A unique approach to accommodation for the Royal Marines

Posted by: , Posted on: - Categories: Accommodation, Construction, Royal Navy

An aerial view of a large multi-storey brick building.
The new accommodation block at CTCRM Lympstone. [Crown Copyright / MOD 2021]
I was proud to lead a recent DIO project to construct a new state-of-the-art bespoke accommodation block for injured Royal Marine recruits. The new block at Commando Training Centre Royal Marines (CTCRM) Lympstone in Devon was completed ahead of schedule and on budget.

The new five storey accommodation at the CTCRM consists of a 181-bed block for trainees injured during phase one of training. They are separated from their normal unit and form a new troop until they have rehabilitated and can hopefully re-join their normal unit.

Planning and early stages

The project made the best use of the limited land available at CTCRM which is a highly congested site. The building replaces a small single storey office and store. In order to have sufficient space for the new building, we had to alter the course of an adjacent road, requiring some extensive retaining walls to be constructed.

We had extensive discussions with the Royal Marines in the early stages of the project to establish exactly what they wanted and provide a design that met all of their needs.

The finished product

Thanks to those conversations, the new block is adaptable in how it can be used. It provides complete flexibility in how rooms and floors can be allocated. There are 21 eight-bed rooms and one ten-bed, as well as three single Duty of Care rooms for supporting staff. All rooms have been designed so that they can be allocated to either male or female occupants. This was achieved in part by incorporating en-suite ablutions to each room which allows each adjacent bedroom to be occupied by either male or female occupants. The mixture of male and females occupying the building is then not limited to either floors or proportionate size of communal ablutions.

A Royal Marine recruit in uniform hangs from his arms and one leg from a horizontal rope. He is grimacing as he attempts to regain position on the rope.
A Royal Marine recruit on the assault course during his Commando tests. [Crown Copyright]
As well as bedrooms we’ve also provided supporting facilities, such as a large multiuse communal recreation area and administrative offices. The multifunction communal and recreation space has televisions and a projector and screen for both entertainment and education, a kitchenette for drinks and IT provision. It can be used as a classroom when required or for individual learning and has all amenities required to provide this alternative function. The ground floor also has toilet and washing facilities for visitors to the offices and classroom.

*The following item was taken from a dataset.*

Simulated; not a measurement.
{"formula": "Cu4AuSi", "space_group": "Imma", "property": "plasma frequency and Fermi velocity", "method": {"name": "r²SCAN", "program": "The DFT code and BoltzTraP2 26.3.1", "known_error": "In our tests on 28 metals, its plasma frequencies missed the measured ones by 13% in the median and were mostly too high, most of all in the magnets Fe and FeSn, at 1.7 and 2.6 times the measured."}, "notes": ["BoltzTraP2 interpolated the bands from 12926 irreducible k-points. The sums over the Fermi surface are at 300 K, without spin–orbit coupling. The plasma frequency is Drude's, unscreened. All electrons are taken to have one mean free path λ, which isn't calculated. Correlations that make electrons heavier are left out."], "structure": {"cell": {"a": 4.363, "b": 15.892, "c": 4.433}, "sites": [["Cu", "8h", 0, 0.0784, 0.4695], ["Cu", "8h", 0, 0.155, 0.9656], ["Au", "4e", 0, 0.25, 0.4734], ["Si", "4a", 0, 0, 0]], "relaxed_in": "r²SCAN", "starting_structure": "a calculated one from the Alexandria database"}, "values": {"plasma_frequency_eV": 6.82, "rms_fermi_velocity_1e5_m_per_s": 8.65, "resistivity_times_mean_free_path_1e-16_ohm_m2": 9.58, "lowest_plasma_frequency_eV": 5.87, "highest_plasma_frequency_eV": 7.29, "resistivity_times_mean_free_path_along_best_axis_1e-16_ohm_m2": 8.54, "resistivity_times_mean_free_path_along_worst_axis_1e-16_ohm_m2": 12.6}, "ground_state": {"method": "r²SCAN", "program": "dft", "energy_above_hull_meV_per_atom": 86, "magnetic_order": "none"}, "notes_on_the_results": {"notes": ["The plasma frequency is 7.29 eV along a, 7.22 along c and 5.87 along b, with a root mean square of 6.82. On their own k-mesh, these sums have 0.31 states per eV and atom at the Fermi level.", "The resistivity times λ is 8.54 × 10⁻¹⁶ Ω m² along a, 8.56 along c and 12.6 along b, with a harmonic mean of 9.58."]}, "run_times": {"this_property": ["r²SCAN single point with band energies, 34 runs (12 atoms, 320 k-points): from 7 s (bands at 98 k-points) to 61 s (bands at 760 k-points) on 16 vCPUs, summing to 20 min.", "BoltzTraP2, band interpolation and Boltzmann transport, 4 runs (12 atoms): from 12 s (6 bands, 98 irreducible k-points) to 24 s (6 bands, 1,571 irreducible k-points) on 4 vCPUs (AMD EPYC), summing to 66 s.", "BoltzTraP2, band interpolation and Boltzmann transport, 2 runs (12 atoms): 65 s (6 bands, 4,430 irreducible k-points) and 10 min (7 bands, 12,926 irreducible k-points) on 32 vCPUs (Intel Xeon).", "Together these used 12 vCPU-hours."]}}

The small space normally planned on each floor in an accommodation block was instead aggregated into the single large communal area. This allows our users to get out of their rooms and socialise and be entertained. The area includes a kitchenette for drinks. The space has the added benefit of being able to utilised as a classroom for both individual and group learning when not being used as a social area. There is IT provision for online learning in this room plus four adjacent offices.

Each of the five floors has utility areas with Belfast sinks, washing machines and dryers and a dedicated drying room with extraction, low radiant heat and dehumidifiers to ensure clothes and kit can be quickly washed and dried.

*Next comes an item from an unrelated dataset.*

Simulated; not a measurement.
{"formula": "KI", "space_group": "Pm-3m", "property": "infrared spectrum", "method": {"name": "r²SCAN+rVV10, from the harmonic vibrations at Γ and the Born charges, with the response to a field in r²SCAN", "program": "dft", "known_error": "In our tests of r²SCAN on 200 measured infrared and Raman lines of 41 crystals, half of the frequencies were within 1.6% and nine in ten within 7%, soft ones worst, but no intensity was compared with a measurement."}, "notes": ["By symmetry, the optical modes are T1u, seen in infrared spectra alone.", "The lines are at their harmonic, transverse frequencies. Stability away from Γ wasn't calculated. Intensities are areas, averaged over directions and for a mole of the formula as it's written. A relative one has the largest as 100. Only the main shares of the kinetic energy are given.", "The values leave out spin–orbit coupling.", "The remaining notes are on the crystal's structure and ground state.", "A real form can lie above another if it is made at high pressure or temperature. DFT can also misrank two forms, as r²SCAN puts rutile above anatase, and hcp Co above bcc.", "The gap of a halide in r²SCAN+rVV10 is typically 25 to 35% too narrow, by our tests."], "values": {"infrared_active_lines": 1, "strongest_line_cm-1": 85, "its_intensity_km_per_mol": 144, "total_intensity_km_per_mol": 144, "highest_polar_longitudinal_frequency_cm-1": 132, "lines": [{"frequency_cm-1": 85, "symmetry": "T1u", "relative_intensity": 100, "raman_active": false, "kinetic_energy": "K 76%, I 24%"}]}, "measured": ["Measured on KI (Fm-3m): zone-centre LO phonon 138 cm⁻¹ (derived from TO frequency and measured dielectric constants, Lyddane-Sachs-Teller relation).", "Measured on KI (rock-salt, Fm-3m): zone-centre LO phonon 139 cm⁻¹ (single crystal, from assignment of second-order Raman spectra).", "Measured on KI (cubic, Fm-3m): zone-centre LO phonon 139 cm⁻¹."], "structure": {"cell": {"a": 4.238}, "sites": [["K", "1a", 0, 0, 0], ["I", "1b", 0.5, 0.5, 0.5]], "relaxed_in": "r²SCAN+rVV10", "starting_structure": "a calculated one from the Materials Project"}, "ground_state": {"method": "r²SCAN+rVV10", "program": "dft", "energy_above_hull_meV_per_atom": 41, "magnetic_order": "none"}, "notes_on_the_results": {"notes": ["The Born charges, as means over directions and each element's atoms, are 1.21 for K and −1.21 for I. A flat surface's strongest phonon polariton, at which the permittivity is −1, lies at 122 cm⁻¹.", "The remaining notes are on the crystal's structure and ground state.", "The crystal lies 41 meV per atom above another structure of this formula, a measured one (COD 9008654) in space group Fm-3m."]}, "run_times": {"this_property": ["r²SCAN+rVV10 finite-difference Γ-point phonons with their ground state (2 atoms, 108 k-points): 10 s on 4 vCPUs (Intel Xeon).", "r²SCAN DFPT permittivity and Born charges with their ground state (2 atoms, 108 k-points, further k-points of its own for the field's response): 10 s on 4 vCPUs (Intel Xeon).", "Together these used 80 vCPU-seconds."]}}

Final fixings and equipment such as Wi-fi, curtains, blinds, notice & white boards and TVs were installed throughout the building during construction, which avoided a costly and disruptive fit out after completion.

A Royal Marine recruit in uniform looks directly at the camera as he hangs from a rope. Both of his hangs grip the rope with his right leg curled under him and his left leg held out horizontally towards the camera.
A Royal Marine recruit on the assault course during his Commando tests. [Crown Copyright]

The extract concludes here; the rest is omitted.